- Task set
- A) Using the text on blind flipping, explain in one sentence why the writer of the last numbered comment is writing a long post.
- B) For each statement, decide whether it agrees with the text on blind flipping, answering yes or no and quoting the words that settle it: (i) The gnome wins if all four tumblers are upright after flipping. (ii) The goblin has to rotate the table by a fixed amount. (iii) The puzzle is said to come from a placement paper of a quant company.

- Reading passage
··········
Blind flipping

Four tumblers are placed at the corners of a square table. A blind gnome and an evil goblin take turns to play a game. The blind gnome gets to choose a subset of the four tumblers and flip them simultaneously. Effectively, he may choose “one tumbler”, “two diagonally opposites”, “two adjacent”, “three tumblers” or “four tumblers” lying in front of him. After flipping, if all four tumblers are upright, he wins the game! Otherwise, the game continues: the evil goblin rotates the table by an amount of his choice. Can the blind gnome win the game with a deterministic strategy?

Source: One of the questions in the placement paper of a quant company at another IIT

Update (11/12/09): Solution by Me, Jaadu and Ramdas in comments!!


  1. There are four kinds of flip that are possible:flip all four,flip any 3,flip any two adjacent and flip any two diagonal.lets us call them flip4,flip3,flip2adj,flip2diag.Then following sequence is winning:flip4,flip2diag,flip4,flip2adj,flip4,flip2diag,flip4,flip3,flip4,diag2,flip4,flip2adj,flip4,flip2diag,flip4
    This strategy surely leads to winnig strategy

  2. yo yo!!
    can you prove that the sequence you wrote will indeed produce all the sequences, no matter how the table is rotated?

  3. In fact, one tumbler option is redundant, me thinks..

  4. Yes, there is a winning strategy..
    Just as a hint:
    State 1. If I have all 4 tumblers closed, there is a winning strategy from here on.
    State 2: If I have diagonal elements off, I can definitely reach state 1 from here.
    State 3: 2 elements closed: I can definitely reach either state 1 or state 2 from here.
    State 4: 1 element closed: I can reach either state 3 or state 1 from here.

    All possible states covered.

  5. If there does exist a deterministic strategy then I think we can assume the goblin to be a cheat - meaning that it will interpret an ambiguous order like one flip, two flip in whichever way it deems best.

    As for a deterministic solution I don't think any such solution exists but if the goblin is not a cheat (the blind gnome always directs which of the glasses to flip) then an asymptotically probable solution may existdd

  6. Since many people have been asking me to explain Jaadu's and Pratyush argument, I am writing a long post now...
··········
- Data shown
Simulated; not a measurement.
{"formula": "Ba3ZnSb2O9", "space_group": "P6_3/mmc", "property": "the electronic and static permittivities, Born charges and optical vibrations at Γ", "method": {"name": "the dielectric response, starting from the crystal as relaxed in r²SCAN+D4", "program": "our DFT code", "run_in": "r²SCAN+D4", "as_run": ["Our DFT code calculated the response to a field by perturbation theory in r²SCAN, and the vibrations at Γ from displacements in r²SCAN+D4, for the relaxed crystal."], "by_quantity": ["birefringence: r²SCAN, of the electrons alone, at long wavelengths; in size", "electronic permittivity: r²SCAN", "refractive index: r²SCAN, of the electrons alone, at long wavelengths"], "in_general": "Perturbation theory gives the electronic permittivity and, except in most magnets, the Born charges. Where it can't take the ground state's functional, another stands in. Harmonic vibrations give the ions' part. Against measurements, r²SCAN's electronic permittivity was typically 5% off (HSE06's 2%), at worst 31% high or 66% low, and the top frequency 3%. Across 120 crystals, r²SCAN's static permittivity was typically 4% off below 20, and 21% above. Our DFT code gives the electrons' response and force constants. A repeat uses VASP. Our own scripts take slopes where runs give only forces or Berry phases, impose symmetry and sum rules, find the modes, and apply Gonze and Lee's formulas."}, "notes": ["Our DFT code calculated the response to a field by perturbation theory in r²SCAN, and the vibrations at Γ from displacements in r²SCAN+D4, for the relaxed crystal."], "values": {"electronic_permittivity": "3.96 (in r²SCAN)", "static_permittivity": 19.2, "refractive_index": "1.99 (in r²SCAN)", "birefringence": "0.031 (in r²SCAN)", "lowest_optical_vibration_at_Γ_in_cm⁻¹": 40, "highest_vibration_at_Γ_without_the_longitudinal_shift_in_cm⁻¹": 761, "highest_vibration_at_Γ_with_the_longitudinal_shift_in_cm⁻¹": 761}, "structure": {"cell": {"a": 5.848, "c": 14.456}, "sites": [["Ba", "2b", 0, 0, 0.25], ["Ba", "4f", "1/3", "2/3", 0.0881], ["Zn", "2a", 0, 0, 0], ["Sb", "4f", "1/3", "2/3", 0.6516], ["O", "6h", 0.518, 0.036, 0.25], ["O", "12k", 0.169, 0.338, 0.584]], "relaxed_in": "r²SCAN+D4", "starting_structure": "a measured one from the Crystallography Open Database"}, "notes_on_the_results": {"notes": ["Electronic permittivity ε∞, with the ions held: 3.92 in the plane of a and b and 4.04 along c, with a mean of 3.96. Well below the gap and above the vibrations, the mean gives a refractive index of 1.990, and the birefringence is 0.031, with the higher index for a field along c.", "Born charges in e, as means over directions: Ba1 +2.73, Ba2 +2.81, Zn +2.81, Sb +4.16 (principal values +3.83, +3.83 and +4.80), O1 −2.13 (principal values −2.55, −2.06 and −1.77), O2 −2.18 (principal values −2.82, −1.86 and −1.86).", "Static permittivity, with the ions free and the cell held: 17.8 in the plane of a and b and 22.1 along c, with a mean of 19.2. Of the 15.3 that the ions add to the mean, 4.19 comes from the vibration at 123 cm⁻¹ (kinetic energy 53% Ba, 19% Sb and 19% O), 3.39 from that at 98 cm⁻¹ (52% Ba, 26% Sb and 20% O) and 2.33 from that at 177 cm⁻¹ (74% Zn and 20% O). The polar vibrations' mean frequency, weighted by what each adds and taken over inverse squares, is 134 cm⁻¹.", "Optical vibrations at Γ, without the longitudinal shift, run from 40 to 761 cm⁻¹, and number 87. The lowest one's kinetic energy is 60% O, 23% Sb and 18% Ba, and the highest one's 94% O. With the field that a long polar wave brings, the polar vibrations reach 734 cm⁻¹ at most, so the highest frequency is still the 761 of one that isn't polar."]}, "run_times": {"this_calculation": ["Our DFT code, r²SCAN+D4 finite-difference Γ-point phonons with their ground state (30 atoms, 32 k-points): 71 s on 16 vCPUs (AMD EPYC).", "Our DFT code, r²SCAN DFPT permittivity and Born charges with their ground state (30 atoms, 32 k-points, 32-point k-mesh for the density and further k-points of its own for the field's response): 51 s on 16 vCPUs (AMD EPYC).", "Together these used 33 vCPU-minutes."]}}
··········
- Answers to the exercises
- A) The writer is doing so because many people have been asking for an explanation of Jaadu's and Pratyush argument.

- B)
(i) Yes: "After flipping, if all four tumblers are upright, he wins the game!"
(ii) No: "the evil goblin rotates the table by an amount of his choice"
(iii) Yes: "One of the questions in the placement paper of a quant company at another IIT"